▸ WHAT THE EXERCISE ASKS: Check statements (a), (b) and (c) against the text about the Vermeer exhibition below. For each one, reply yes if it agrees with the text or no if it does not, and quote the deciding words exactly: (a) The exhibition is at a museum in Cambridge. (b) Every painting in the exhibition is by Vermeer. (c) The commenter KELLY plans to go to the exhibition alone.

▸ TEXT PASSAGE:
╔══
Vermeer's Women Secrets Silence

I'm spending my weekend at home with a huge cold! 
Yesterday I went to see the exhibition "Vermeer's Women Secrets Silence" at the Fitzwilliam Museum in Cambridge, if you are in the area I highly recommend to go and see it.
Also, the museum has lots of "hidden" gems too, well worth a visit (even more than one if you can).
The exhibition rotates around the famous painting of Vermeer "Lacemaker", there are paintings from other seventeenth-century Dutch painters and it's an insight of the domestic life of women and children in that historical period in the Flanders. It made me think a lot about the role of women in the house (I'm not going to say family life because it's not about family only) and I was left with a question: "how much, really, has changed since then?" I can relate to those women somehow, feeling a connection almost. I can understand the silence and the focus but what puzzles me most is the painter, the man that recorded such intimates scenes. It's indeed a predominantly female world but we can only witness that through the eyes of a man, well, not ordinaries men though ;^)
Hope I didn't bore you with all this gibberish.
Have a nice weekend.


naa said...

Oh dear, I hope you'll get better soon... use this time to rest...*
I like the way your thoughts are written and you made me think about it as well... but there are so many thoughts running inside my head right now and I cannot come to a simple conclusion about this topic... I mean about the change... you, see, I'm babbling not you!
big hugs to you, get well soon!***

alessandra said...

Hi Ana, thanks. I think that I wouldn't put too much thought about it. I just like to see things and realize that they can trigger questions in my mind, although sometimes I prefer not to answer to the questions, because really will not change much my life...it's just the experience :D

S. said...

très intéressant Alessandra, je me pose les mêmes questions aussi..
soigne toi bien et bon week end, bises

Alma said...

It makes me think that Vermeer painted women's inside lives and works and now the silence is not THAT silent anymore as we can luckily witness them centuries later, all over the world...

C SATHAL said...

J'aime ton gibberish là !
Peut-être que Vermeer se déguisait-il en chat pour assister à tant de ces scènes féminines ? ;)
Et pour te réchauffer, un peu de chaleur marseillaise !

Maria said...

KELLY said...

oh hello...your thoughts and words are not at all gibberish. it is nice how they flow in a fresh way. like a conversation :) the exhibition does look good. i plan on going along with my mum very soon and now with your recommendation will make it a definite. i am happy to find some events worth visiting nearby as it is hard for me to get to london with a toddler in tow. (we must live in the same-ish area then?) will you go along to see the angie lewin and rob ryan show which opens at the end of the week? hope you feel better soon. i shall share my thoughts on the paintings when i have been. x

Bohemian girl said...
╚══
▸ MATERIAL SUPPLIED:
╔══
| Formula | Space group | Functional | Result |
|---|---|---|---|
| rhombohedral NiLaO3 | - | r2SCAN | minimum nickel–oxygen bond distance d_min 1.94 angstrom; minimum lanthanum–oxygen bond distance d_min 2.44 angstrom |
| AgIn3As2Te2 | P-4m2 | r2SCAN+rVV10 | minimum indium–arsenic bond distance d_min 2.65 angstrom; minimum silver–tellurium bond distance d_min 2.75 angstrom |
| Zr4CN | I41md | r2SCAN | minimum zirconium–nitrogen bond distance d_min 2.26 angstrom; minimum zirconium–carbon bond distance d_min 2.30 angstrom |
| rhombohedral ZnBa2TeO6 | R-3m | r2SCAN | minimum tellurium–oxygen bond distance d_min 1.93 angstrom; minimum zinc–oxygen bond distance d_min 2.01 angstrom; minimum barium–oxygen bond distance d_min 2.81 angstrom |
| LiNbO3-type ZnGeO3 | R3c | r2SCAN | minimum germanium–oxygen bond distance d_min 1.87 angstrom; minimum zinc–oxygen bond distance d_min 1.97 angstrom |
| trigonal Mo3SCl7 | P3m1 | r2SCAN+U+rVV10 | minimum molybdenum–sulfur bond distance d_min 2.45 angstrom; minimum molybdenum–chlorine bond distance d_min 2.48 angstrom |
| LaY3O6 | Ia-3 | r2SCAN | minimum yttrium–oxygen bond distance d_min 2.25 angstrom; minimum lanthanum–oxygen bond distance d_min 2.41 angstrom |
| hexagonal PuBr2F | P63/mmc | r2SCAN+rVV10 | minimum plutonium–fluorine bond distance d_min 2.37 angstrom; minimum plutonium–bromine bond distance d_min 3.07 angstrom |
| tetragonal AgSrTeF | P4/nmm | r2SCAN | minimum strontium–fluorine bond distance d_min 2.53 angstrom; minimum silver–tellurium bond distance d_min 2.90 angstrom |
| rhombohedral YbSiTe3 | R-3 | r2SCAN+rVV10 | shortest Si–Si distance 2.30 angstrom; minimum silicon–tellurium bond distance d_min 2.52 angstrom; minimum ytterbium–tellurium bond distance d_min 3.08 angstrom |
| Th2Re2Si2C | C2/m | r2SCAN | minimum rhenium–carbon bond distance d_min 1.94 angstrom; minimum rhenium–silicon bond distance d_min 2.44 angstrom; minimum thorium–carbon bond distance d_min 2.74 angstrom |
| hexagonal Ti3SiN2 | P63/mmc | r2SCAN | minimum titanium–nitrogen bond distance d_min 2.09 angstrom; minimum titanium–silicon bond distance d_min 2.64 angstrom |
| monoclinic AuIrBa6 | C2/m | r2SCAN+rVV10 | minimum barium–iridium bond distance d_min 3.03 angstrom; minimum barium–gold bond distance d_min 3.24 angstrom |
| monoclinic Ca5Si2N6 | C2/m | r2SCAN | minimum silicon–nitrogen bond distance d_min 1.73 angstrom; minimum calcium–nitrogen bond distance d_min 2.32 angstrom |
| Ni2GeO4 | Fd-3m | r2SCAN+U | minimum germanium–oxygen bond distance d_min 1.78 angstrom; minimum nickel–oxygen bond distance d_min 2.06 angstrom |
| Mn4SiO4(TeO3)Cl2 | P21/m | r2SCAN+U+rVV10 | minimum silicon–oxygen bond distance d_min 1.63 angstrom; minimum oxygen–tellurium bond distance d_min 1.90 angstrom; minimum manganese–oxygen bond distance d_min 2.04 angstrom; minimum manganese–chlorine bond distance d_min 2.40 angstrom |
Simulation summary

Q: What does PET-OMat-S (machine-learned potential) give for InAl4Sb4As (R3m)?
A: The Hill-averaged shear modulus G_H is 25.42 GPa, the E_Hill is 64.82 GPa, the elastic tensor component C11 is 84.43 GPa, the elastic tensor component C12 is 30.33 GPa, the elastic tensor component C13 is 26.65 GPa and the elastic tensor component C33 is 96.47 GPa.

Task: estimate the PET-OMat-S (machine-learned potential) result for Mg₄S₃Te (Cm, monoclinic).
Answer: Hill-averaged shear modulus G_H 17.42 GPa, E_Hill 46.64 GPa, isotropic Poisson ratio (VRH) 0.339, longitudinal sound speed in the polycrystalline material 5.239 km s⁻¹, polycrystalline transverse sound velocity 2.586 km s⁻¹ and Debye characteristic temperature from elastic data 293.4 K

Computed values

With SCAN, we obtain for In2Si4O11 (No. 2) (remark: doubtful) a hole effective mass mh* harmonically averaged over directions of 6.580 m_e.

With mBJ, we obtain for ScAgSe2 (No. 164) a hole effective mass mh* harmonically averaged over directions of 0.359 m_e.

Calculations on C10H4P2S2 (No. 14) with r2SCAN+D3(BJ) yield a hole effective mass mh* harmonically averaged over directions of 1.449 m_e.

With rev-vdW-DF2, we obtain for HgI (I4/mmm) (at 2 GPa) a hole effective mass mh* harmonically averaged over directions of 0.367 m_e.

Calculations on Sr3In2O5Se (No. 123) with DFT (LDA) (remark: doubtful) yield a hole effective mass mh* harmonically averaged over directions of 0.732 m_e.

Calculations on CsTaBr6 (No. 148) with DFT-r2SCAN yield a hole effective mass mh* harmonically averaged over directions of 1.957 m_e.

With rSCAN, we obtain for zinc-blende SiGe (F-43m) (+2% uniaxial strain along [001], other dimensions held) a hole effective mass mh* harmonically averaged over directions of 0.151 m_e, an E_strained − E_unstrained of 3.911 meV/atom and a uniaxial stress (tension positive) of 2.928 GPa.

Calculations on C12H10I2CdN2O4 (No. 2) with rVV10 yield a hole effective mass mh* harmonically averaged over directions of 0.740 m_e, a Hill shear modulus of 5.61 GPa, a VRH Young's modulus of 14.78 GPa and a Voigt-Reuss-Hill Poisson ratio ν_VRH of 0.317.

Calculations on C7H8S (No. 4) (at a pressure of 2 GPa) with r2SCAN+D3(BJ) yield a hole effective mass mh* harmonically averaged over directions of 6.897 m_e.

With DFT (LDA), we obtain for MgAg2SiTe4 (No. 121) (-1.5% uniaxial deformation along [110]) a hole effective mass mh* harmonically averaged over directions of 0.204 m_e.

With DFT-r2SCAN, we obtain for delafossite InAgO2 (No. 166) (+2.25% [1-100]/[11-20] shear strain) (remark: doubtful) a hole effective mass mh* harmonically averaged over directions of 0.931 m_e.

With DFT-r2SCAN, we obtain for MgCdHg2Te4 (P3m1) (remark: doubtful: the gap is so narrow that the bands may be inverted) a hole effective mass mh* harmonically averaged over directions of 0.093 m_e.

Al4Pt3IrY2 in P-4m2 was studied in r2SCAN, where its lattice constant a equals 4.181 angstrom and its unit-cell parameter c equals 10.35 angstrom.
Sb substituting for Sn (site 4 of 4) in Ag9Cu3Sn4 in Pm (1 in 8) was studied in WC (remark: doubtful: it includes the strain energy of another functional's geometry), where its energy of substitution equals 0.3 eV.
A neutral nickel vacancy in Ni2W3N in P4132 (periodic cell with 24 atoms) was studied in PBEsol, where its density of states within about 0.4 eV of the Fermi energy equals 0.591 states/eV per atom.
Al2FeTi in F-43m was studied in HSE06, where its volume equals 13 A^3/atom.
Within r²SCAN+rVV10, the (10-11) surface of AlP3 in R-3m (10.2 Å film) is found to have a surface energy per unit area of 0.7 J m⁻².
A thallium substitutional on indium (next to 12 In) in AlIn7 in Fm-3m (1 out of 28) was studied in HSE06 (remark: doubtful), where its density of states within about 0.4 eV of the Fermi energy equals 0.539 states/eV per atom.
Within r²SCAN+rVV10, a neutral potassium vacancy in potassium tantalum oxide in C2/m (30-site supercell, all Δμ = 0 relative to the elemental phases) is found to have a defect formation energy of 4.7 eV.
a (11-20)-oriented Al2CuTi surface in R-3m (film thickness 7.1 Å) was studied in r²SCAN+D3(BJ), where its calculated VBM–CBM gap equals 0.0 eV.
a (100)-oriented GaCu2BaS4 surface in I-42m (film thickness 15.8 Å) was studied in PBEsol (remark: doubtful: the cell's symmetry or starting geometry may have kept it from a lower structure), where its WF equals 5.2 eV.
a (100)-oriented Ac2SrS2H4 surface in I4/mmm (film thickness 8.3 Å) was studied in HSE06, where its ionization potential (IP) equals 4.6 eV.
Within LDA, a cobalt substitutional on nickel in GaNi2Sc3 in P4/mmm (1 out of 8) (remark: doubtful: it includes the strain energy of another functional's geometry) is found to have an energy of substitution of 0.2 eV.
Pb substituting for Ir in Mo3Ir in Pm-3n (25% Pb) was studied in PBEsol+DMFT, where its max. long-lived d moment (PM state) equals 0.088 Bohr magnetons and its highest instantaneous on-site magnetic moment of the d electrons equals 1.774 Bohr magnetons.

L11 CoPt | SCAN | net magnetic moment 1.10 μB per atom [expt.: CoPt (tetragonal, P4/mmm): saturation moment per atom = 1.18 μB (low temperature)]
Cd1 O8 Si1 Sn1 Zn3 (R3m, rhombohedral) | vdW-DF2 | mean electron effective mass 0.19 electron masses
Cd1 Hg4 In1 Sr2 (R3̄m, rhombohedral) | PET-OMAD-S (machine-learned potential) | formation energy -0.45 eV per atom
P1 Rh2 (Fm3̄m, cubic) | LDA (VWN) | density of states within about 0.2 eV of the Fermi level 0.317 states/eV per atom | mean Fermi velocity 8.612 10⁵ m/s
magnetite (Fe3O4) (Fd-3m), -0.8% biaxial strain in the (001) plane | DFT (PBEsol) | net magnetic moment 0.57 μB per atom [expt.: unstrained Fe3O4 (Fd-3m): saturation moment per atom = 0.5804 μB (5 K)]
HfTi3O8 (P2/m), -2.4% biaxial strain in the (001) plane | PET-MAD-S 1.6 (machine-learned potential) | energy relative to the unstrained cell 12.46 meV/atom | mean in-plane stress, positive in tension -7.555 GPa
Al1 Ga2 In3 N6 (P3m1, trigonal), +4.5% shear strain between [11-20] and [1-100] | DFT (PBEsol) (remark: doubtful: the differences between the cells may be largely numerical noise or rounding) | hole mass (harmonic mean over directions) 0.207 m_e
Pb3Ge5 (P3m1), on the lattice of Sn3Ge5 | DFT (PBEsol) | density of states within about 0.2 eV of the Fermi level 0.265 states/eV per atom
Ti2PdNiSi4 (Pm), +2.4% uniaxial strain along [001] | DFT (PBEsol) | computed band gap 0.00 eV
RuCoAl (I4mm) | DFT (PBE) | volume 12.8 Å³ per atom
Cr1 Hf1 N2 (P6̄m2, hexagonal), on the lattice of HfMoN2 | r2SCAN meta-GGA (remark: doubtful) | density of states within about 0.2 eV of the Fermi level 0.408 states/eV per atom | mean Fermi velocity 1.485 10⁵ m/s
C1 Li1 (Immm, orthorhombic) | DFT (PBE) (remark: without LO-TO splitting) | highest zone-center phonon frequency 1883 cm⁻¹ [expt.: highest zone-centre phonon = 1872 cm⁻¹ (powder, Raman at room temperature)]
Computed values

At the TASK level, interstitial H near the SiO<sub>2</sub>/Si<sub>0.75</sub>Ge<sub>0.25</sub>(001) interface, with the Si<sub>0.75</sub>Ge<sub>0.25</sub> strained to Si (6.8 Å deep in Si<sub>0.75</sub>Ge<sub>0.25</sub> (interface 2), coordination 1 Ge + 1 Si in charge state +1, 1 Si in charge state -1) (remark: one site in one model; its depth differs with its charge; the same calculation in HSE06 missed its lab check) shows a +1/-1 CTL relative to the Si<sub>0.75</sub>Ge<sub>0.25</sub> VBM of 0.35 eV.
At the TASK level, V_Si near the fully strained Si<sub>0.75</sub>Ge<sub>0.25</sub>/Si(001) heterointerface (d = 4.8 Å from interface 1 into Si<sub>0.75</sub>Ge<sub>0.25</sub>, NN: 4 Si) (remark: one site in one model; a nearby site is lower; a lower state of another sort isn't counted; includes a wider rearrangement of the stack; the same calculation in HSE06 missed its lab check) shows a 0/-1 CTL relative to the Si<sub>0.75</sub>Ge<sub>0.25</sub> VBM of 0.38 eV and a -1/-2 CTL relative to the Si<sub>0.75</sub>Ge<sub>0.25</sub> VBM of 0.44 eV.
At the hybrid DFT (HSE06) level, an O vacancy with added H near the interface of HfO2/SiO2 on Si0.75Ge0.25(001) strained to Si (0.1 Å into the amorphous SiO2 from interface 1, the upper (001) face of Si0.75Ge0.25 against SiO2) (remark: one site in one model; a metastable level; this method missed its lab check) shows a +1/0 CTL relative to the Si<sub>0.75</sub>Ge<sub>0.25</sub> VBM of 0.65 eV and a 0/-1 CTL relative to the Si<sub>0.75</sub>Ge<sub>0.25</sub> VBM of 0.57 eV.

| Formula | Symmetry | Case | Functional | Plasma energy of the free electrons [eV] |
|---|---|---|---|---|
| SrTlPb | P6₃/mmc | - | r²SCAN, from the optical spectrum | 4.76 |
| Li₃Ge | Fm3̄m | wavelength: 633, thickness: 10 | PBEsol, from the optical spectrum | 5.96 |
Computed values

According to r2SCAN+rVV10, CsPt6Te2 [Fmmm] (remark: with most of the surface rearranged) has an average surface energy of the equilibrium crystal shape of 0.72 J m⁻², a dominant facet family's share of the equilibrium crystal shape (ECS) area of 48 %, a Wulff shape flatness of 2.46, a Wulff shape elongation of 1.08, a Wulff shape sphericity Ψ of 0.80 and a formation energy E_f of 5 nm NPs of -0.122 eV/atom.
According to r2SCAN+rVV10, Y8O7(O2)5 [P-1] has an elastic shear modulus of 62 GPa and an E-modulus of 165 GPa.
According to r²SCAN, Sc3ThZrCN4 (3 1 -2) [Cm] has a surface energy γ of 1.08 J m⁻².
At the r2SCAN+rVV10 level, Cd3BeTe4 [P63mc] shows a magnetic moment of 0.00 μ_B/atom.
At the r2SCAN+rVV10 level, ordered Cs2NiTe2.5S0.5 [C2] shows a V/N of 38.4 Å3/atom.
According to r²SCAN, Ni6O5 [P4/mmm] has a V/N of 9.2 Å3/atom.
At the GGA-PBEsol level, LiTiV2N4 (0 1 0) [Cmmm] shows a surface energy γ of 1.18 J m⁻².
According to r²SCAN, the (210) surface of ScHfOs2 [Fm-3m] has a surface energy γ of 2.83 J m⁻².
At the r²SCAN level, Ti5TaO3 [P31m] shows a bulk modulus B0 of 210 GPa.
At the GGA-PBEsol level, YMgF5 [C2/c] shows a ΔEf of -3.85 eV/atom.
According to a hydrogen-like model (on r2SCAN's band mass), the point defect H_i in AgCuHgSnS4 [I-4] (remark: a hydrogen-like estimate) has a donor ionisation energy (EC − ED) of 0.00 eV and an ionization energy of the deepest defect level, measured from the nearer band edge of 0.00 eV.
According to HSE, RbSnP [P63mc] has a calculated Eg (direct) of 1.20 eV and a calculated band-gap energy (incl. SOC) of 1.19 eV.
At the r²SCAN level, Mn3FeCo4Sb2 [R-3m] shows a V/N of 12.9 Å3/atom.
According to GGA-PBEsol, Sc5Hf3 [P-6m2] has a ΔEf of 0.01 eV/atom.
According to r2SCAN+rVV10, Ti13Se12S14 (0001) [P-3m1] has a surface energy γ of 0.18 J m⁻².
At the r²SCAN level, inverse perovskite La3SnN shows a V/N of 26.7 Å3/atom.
╚══
▸ SOLUTION TO THIS TASK:
(a) Yes: "at the Fitzwilliam Museum in Cambridge"
(b) No: "there are paintings from other seventeenth-century Dutch painters"
(c) No: "i plan on going along with my mum very soon"